SSCC Publications

Working with Data Sets in ASCII Text Format

Printer Friendly Version

Last Revised:8/26/2004

ASCII text format is a popular way to disseminate data because it is the absolute lowest common denominator of formats. Any computer made in the last twenty years can read ASCII text (not that you'd want to use the edln program that came with early versions of DOS). On the other hand, programs cannot directly analyze ASCII data, so you will need to "read" it into the program you are using. SAS and Stata have powerful tools for writing programs that can interpret ASCII data sets. This document will not discuss writing such programs (please refer to the appropriate user manual). We will discuss recognizing ASCII data, the end of line controversy that can cause problems using it, and two shortcuts that can often make programing unnecessary.

Recognizing ASCII Data

How do you know if your data is in ASCII format? Hopefully the data source explained how the data was formatted, so a few extra moments with the documentation could save you having to reinvent the wheel. On a PC the standard extension for ASCII text is .txt (as in data.txt). Unfortunately many data sources seem to feel this should be used only for text intended to be read. Sometimes .dat is used for data in ASCII format, but this is not at all standard.

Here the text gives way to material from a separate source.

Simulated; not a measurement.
{"material": "amorphous La₀.₅Si₀.₅O₁.₅N₀.₁₇ on monolayer MoTe₂", "family": "amorphous insulators on monolayer channels", "design": {"channel": "MoTe2", "host": "Si", "guest": "La", "share": 0.5, "nitrogen": 0.1}, "what": "one cell of amorphous La₀.₅Si₀.₅O₁.₅N₀.₁₇", "formula": "La19N7O56Si19", "method": "Quenched from the melt with the learned potential PET-MAD, which also gave the vibrations, and relaxed with its cell in r²SCAN (our DFT code). The gap with vibrations is from one snapshot, so its difference from the gap at rest is noisy. A gap is at Γ. It passes over one filled level for every 20 anions, and up to as many empty ones that are spread over fewer than ten atoms. The optical permittivity is from r²SCAN in VASP.", "check_against_measurements": {"summary": "This method failed its check, against 20 barriers for holes by photoemission on MoS₂ and WS₂ of one or more layers. A change of insulator was 1.31 eV off (root mean square), where 0.5 was allowed and predicting no change gives 1.28. The values were 1.0 eV off, and the worst, one each of TiO₂ and ZnO, 2.5 eV. Three changes of channel on silica were 0.95 eV off, against 0.57. Six conduction edges by internal photoemission were from 0.4 eV too low to 1.4 eV too high. These figures are from before hydrogen was tethered to the anions in the melt. The channel's gap, which the barrier for electrons subtracts, is unchecked, as are the density, the permittivity and the bonds.", "properties": {}}, "caveats": ["By our own rule, a cell is partly crystallised if its cations' strongest Bragg peak is over half a perfect crystal's. Glassy ones have 0.15 to 0.4 of it, and some lie between.", "The hybrid's gaps of these glasses can miss those of real films by about 2 eV either way. Silica's is 9.9 eV against a measured 8.9 (Afanas'ev and Stesmans, 2000)."], "quench_ps": 14.7, "partly_crystallised": false, "density_g_cm3": 4.616, "optical_permittivity_zz": 3.392, "gap_ev": {"r2scan": 3.975, "hse06": 4.993, "dielectric_dependent_pbe0": 6.118, "dielectric_dependent_pbe0_with_vibrations": 6.251}, "cations": {"La": {"anions_around": 7.158, "median_bond_angstrom": 2.518}, "Si": {"anions_around": 4.0, "median_bond_angstrom": 1.642}}, "largest_force_left_ev_angstrom": 0.054, "structure_from_learned_potential": {"lattice_angstrom": [[11.412, 0.0, 0.0], [0.0, 11.412, 0.0], [0.0, 0.0, 11.412]], "sites_fractional": [["O", 0.6683, 0.332, 0.0063], ["La", 0.6634, 0.4685, 0.8468], ["La", 0.2204, 0.0947, 0.6016], ["La", 0.45, 0.7089, 0.9909], ["O", 0.5131, 0.2075, 0.4446], ["O", 0.9398, 0.2594, 0.9693], ["O", 0.3989, 0.0128, 0.489], ["La", 0.8857, 0.1, 0.4114], ["La", 0.7614, 0.7967, 0.7128], ["Si", 0.4583, 0.2861, 0.7145], ["O", 0.3427, 0.8394, 0.8689], ["O", 0.367, 0.4828, 0.4308], ["La", 0.2501, 0.4709, 0.8093], ["Si", 0.3615, 0.2336, 0.9619], ["O", 0.4409, 0.5851, 0.8226], ["O", 0.8355, 0.3623, 0.7857], ["O", 0.6258, 0.833, 0.4769], ["O", 0.9121, 0.0176, 0.0164], ["Si", 0.3447, 0.9469, 0.3728], ["N", 0.7562, 0.6454, 0.5242], ["Si", 0.829, 0.9151, 0.9517], ["La", 0.4963, 0.9806, 0.8214], ["O", 0.5154, 0.6443, 0.1779], ["O", 0.4387, 0.8848, 0.2857], ["N", 0.4214, 0.1514, 0.6695], ["Si", 0.9251, 0.3786, 0.8967], ["O", 0.3292, 0.1004, 0.9312], ["Si", 0.6347, 0.5509, 0.5225], ["O", 0.8958, 0.4633, 0.5207], ["La", 0.3593, 0.677, 0.3351], ["N", 0.7325, 0.7134, 0.2745], ["O", 0.3679, 0.6908, 0.6183], ["Si", 0.6844, 0.7212, 0.4142], ["O", 0.8295, 0.3155, 0.3506], ["O", 0.495, 0.9064, 0.0314], ["O", 0.1624, 0.7049, 0.8062], ["O", 0.91, 0.8381, 0.8636], ["La", 0.0832, 0.1216, 0.8906], ["O", 0.868, 0.4757, 0.9851], ["O", 0.2853, 0.7512, 0.11], ["N", 0.6144, 0.0386, 0.6001], ["Si", 0.8003, 0.3611, 0.4786], ["Si", 0.6862, 0.9626, 0.4975], ["O", 0.0834, 0.3668, 0.1625], ["O", 0.7607, 0.6371, 0.8291], ["O", 0.1131, 0.0779, 0.1117], ["La", 0.481, 0.3483, 0.3165], ["O", 0.1448, 0.9181, 0.9307], ["O", 0.8194, 0.9403, 0.5451], ["La", 0.6315, 0.9355, 0.1819], ["O", 0.5696, 0.5708, 0.6453], ["N", 0.236, 0.5305, 0.0451], ["Si", 0.5995, 0.2096, 0.0269], ["O", 0.5495, 0.7768, 0.7535], ["O", 0.669, 0.4165, 0.4952], ["O", 0.261, 0.8416, 0.4224], ["O", 0.9675, 0.9359, 0.2384], ["O", 0.7321, 0.9636, 0.8563], ["O", 0.9828, 0.6707, 0.4388], ["La", 0.9655, 0.6452, 0.8876], ["O", 0.3019, 0.3555, 0.214], ["O", 0.5965, 0.3152, 0.7208], ["O", 0.2748, 0.0448, 0.2963], ["O", 0.2403, 0.3011, 0.9998], ["O", 0.5894, 0.1412, 0.9043], ["La", 0.8332, 0.3329, 0.1458], ["Si", 0.4954, 0.1095, 0.546], ["Si", 0.1822, 0.648, 0.1184], ["Si", 0.9794, 0.0412, 0.143], ["O", 0.6609, 0.4672, 0.2251], ["La", 0.1555, 0.2209, 0.2974], ["Si", 0.2896, 0.4182, 0.5348], ["O", 0.6597, 0.143, 0.1359], ["La", 0.1621, 0.7076, 0.5878], ["O", 0.93, 0.1547, 0.2136], ["La", 0.2888, 0.9576, 0.0883], ["O", 0.4604, 0.24, 0.0665], ["O", 0.7731, 0.8448, 0.0603], ["La", 0.7577, 0.1592, 0.7461], ["O", 0.6961, 0.0175, 0.3666], ["O", 0.0429, 0.4348, 0.8379], ["La", 0.0254, 0.3211, 0.6398], ["N", 0.573, 0.6138, 0.4011], ["O", 0.3859, 0.3899, 0.645], ["O", 0.9506, 0.6541, 0.6611], ["O", 0.8241, 0.2497, 0.5611], ["O", 0.054, 0.6944, 0.0726], ["O", 0.2522, 0.2917, 0.4771], ["Si", 0.2113, 0.3992, 0.1093], ["O", 0.4078, 0.3135, 0.8513], ["O", 0.1643, 0.6389, 0.2603], ["O", 0.9561, 0.14, 0.7388], ["Si", 0.473, 0.6652, 0.7057], ["Si", 0.2056, 0.8423, 0.8276], ["La", 0.953, 0.7365, 0.2456], ["N", 0.1824, 0.493, 0.6054], ["O", 0.063, 0.1587, 0.4764], ["Si", 0.9023, 0.6085, 0.5361], ["O", 0.1906, 0.9074, 0.7005], ["O", 0.1788, 0.2358, 0.7386], ["Si", 0.6284, 0.6007, 0.2526]]}, "structure_after_r2scan": {"lattice_angstrom": [[11.633, -0.177, -0.2], [-0.177, 11.454, 0.017], [-0.2, 0.017, 11.255]], "sites_fractional": [["O", 0.6763, 0.3268, 0.0099], ["La", 0.6705, 0.4677, 0.8494], ["La", 0.2215, 0.1024, 0.598], ["La", 0.4189, 0.7016, 0.9906], ["O", 0.5134, 0.2032, 0.4457], ["O", 0.9378, 0.2592, 0.9685], ["O", 0.3935, 0.0102, 0.496], ["La", 0.88, 0.1026, 0.4081], ["La", 0.7524, 0.7959, 0.7175], ["Si", 0.4631, 0.2853, 0.7182], ["O", 0.335, 0.8479, 0.8642], ["O", 0.3785, 0.4779, 0.4323], ["La", 0.2517, 0.4528, 0.8063], ["Si", 0.3702, 0.2349, 0.9663], ["O", 0.4281, 0.5851, 0.8156], ["O", 0.8322, 0.3625, 0.7824], ["O", 0.6312, 0.8298, 0.4967], ["O", 0.9145, 0.021, 0.0166], ["Si", 0.34, 0.9454, 0.3753], ["N", 0.757, 0.643, 0.5292], ["Si", 0.8314, 0.9128, 0.9582], ["La", 0.4945, 0.977, 0.8229], ["O", 0.5119, 0.6515, 0.1753], ["O", 0.4353, 0.889, 0.2916], ["N", 0.4217, 0.1511, 0.6727], ["Si", 0.926, 0.3776, 0.8932], ["O", 0.3308, 0.1033, 0.9347], ["Si", 0.6341, 0.5493, 0.5255], ["O", 0.8892, 0.4612, 0.5037], ["La", 0.3659, 0.6769, 0.3484], ["N", 0.7212, 0.7297, 0.2801], ["O", 0.3748, 0.6892, 0.5994], ["Si", 0.683, 0.7242, 0.4224], ["O", 0.7994, 0.3054, 0.3441], ["O", 0.4876, 0.9002, 0.0334], ["O", 0.1588, 0.7133, 0.7985], ["O", 0.9052, 0.8327, 0.872], ["La", 0.0849, 0.1307, 0.8919], ["O", 0.8754, 0.4757, 0.9813], ["O", 0.2678, 0.7573, 0.1111], ["N", 0.6088, 0.0389, 0.6076], ["Si", 0.7888, 0.3575, 0.4738], ["Si", 0.6829, 0.9662, 0.5087], ["O", 0.0975, 0.3654, 0.1566], ["O", 0.7746, 0.6296, 0.8161], ["O", 0.1142, 0.0796, 0.1135], ["La", 0.4892, 0.3481, 0.3181], ["O", 0.1415, 0.9259, 0.9208], ["O", 0.8142, 0.9561, 0.5638], ["La", 0.6242, 0.928, 0.183], ["O", 0.5696, 0.5706, 0.6474], ["N", 0.2399, 0.5358, 0.0426], ["Si", 0.6056, 0.2041, 0.0304], ["O", 0.5462, 0.7728, 0.7568], ["O", 0.6643, 0.4153, 0.4981], ["O", 0.2569, 0.8381, 0.4208], ["O", 0.9636, 0.9482, 0.2455], ["O", 0.7317, 0.9587, 0.864], ["O", 0.9662, 0.6737, 0.4221], ["La", 0.9751, 0.6441, 0.8784], ["O", 0.3135, 0.3573, 0.2121], ["O", 0.5994, 0.3151, 0.7235], ["O", 0.2723, 0.0438, 0.2977], ["O", 0.2531, 0.3052, 0.9972], ["O", 0.5906, 0.1379, 0.9052], ["La", 0.8397, 0.3355, 0.1437], ["Si", 0.4924, 0.108, 0.5502], ["Si", 0.1797, 0.6411, 0.1282], ["Si", 0.9817, 0.0494, 0.1454], ["O", 0.6661, 0.4831, 0.2199], ["La", 0.1607, 0.2226, 0.2952], ["Si", 0.2979, 0.4142, 0.5321], ["O", 0.6662, 0.1331, 0.1372], ["La", 0.1632, 0.7015, 0.5794], ["O", 0.9406, 0.1652, 0.2142], ["La", 0.287, 0.9593, 0.0878], ["O", 0.4716, 0.238, 0.0721], ["O", 0.7846, 0.8435, 0.0729], ["La", 0.7586, 0.1574, 0.7476], ["O", 0.692, 0.0118, 0.3731], ["O", 0.0431, 0.4301, 0.8344], ["La", 0.0207, 0.3233, 0.6327], ["N", 0.5745, 0.6137, 0.4021], ["O", 0.3905, 0.3869, 0.6477], ["O", 0.9663, 0.6387, 0.6499], ["O", 0.8196, 0.2493, 0.5591], ["O", 0.048, 0.6764, 0.0859], ["O", 0.2629, 0.2861, 0.4738], ["Si", 0.2227, 0.4025, 0.1074], ["O", 0.4178, 0.3141, 0.8558], ["O", 0.1877, 0.6172, 0.2699], ["O", 0.9559, 0.1504, 0.7401], ["Si", 0.4707, 0.6617, 0.7], ["Si", 0.2007, 0.8517, 0.8182], ["La", 0.9276, 0.751, 0.2296], ["N", 0.1907, 0.4864, 0.5974], ["O", 0.0572, 0.1713, 0.475], ["Si", 0.8993, 0.6062, 0.5262], ["O", 0.1866, 0.9123, 0.6873], ["O", 0.1805, 0.243, 0.7373], ["Si", 0.6244, 0.6099, 0.2517]]}, "run_times": ["r²SCAN and HSE06 on the channel in our DFT code, 2 runs (3 to 12 atoms): 17 to 235 s each on 16 vCPUs (AMD EPYC, Intel Xeon).", "melt, quench and vibrations of the glass with PET-MAD, 6 runs (101 atoms): 1,865 to 2,825 s each on 4 vCPUs (AMD EPYC).", "r²SCAN relaxation of the glass in our DFT code, 6 runs (101 atoms): 283 to 578 s each on 16 vCPUs (AMD EPYC, Intel Xeon).", "levels of the glass in our DFT code, once with HSE06 and twice with dielectric-dependent PBE0, 6 runs (101 atoms): 199 to 437 s each on 16 vCPUs (AMD EPYC, Intel Xeon).", "melt and quench of the film with PET-MAD, 16 runs (156 atoms): 2,426 to 2,718 s each on 4 vCPUs (AMD EPYC).", "relaxation of the sheet on the film with PET-MAD and D3, 16 runs (192 atoms): 566 to 838 s each on 4 vCPUs (AMD EPYC).", "r²SCAN+rVV10 relaxation of the stack in our DFT code, 16 runs (192 atoms): 123 to 572 s each on 16 vCPUs (AMD EPYC, Intel Xeon)."]}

Fortunately it is easy to find out. Open the document in any text editor such as Notepad on a PC or vi or Emacs in Linux. If the result is readable, the data is in ASCII text. If it is full of strange characters or makes no sense at all, it is in some other format. While you're in the editor, take a look at how the data is structured; this information will be useful later. Alternatively in Linux you can use type or more to view the data but these commands will want to display the entire data set, which is probably more than you need.

The End of Line Muddle

ASCII (American Standard Code for Information Interchange) is a standard way of representing text as numbers. It actually was developed for teletype machines and predates computers. This leads to a minor headache in using it.

When a teletype machine hit the end of a line, it had to do two things: move the print carriage back to the left of the page, and move down one line. ASCII thus specified that the way to signal the end of a line was to send <CR><LF>, which are special characters meaning "carriage return, linefeed."

When Microsoft was putting DOS together, they decided to adhere strictly to the ASCII standard, and they continued to do so when they developed Windows. Thus on a PC, the end of a line in an ASCII text file is denoted by <CR><LF>.

However, the people who wrote Linux decided they weren't making teletypes and having two characters at the end of a line was redundant. Thus in a Linux ASCII file, the end of a line is denoted by just <LF>.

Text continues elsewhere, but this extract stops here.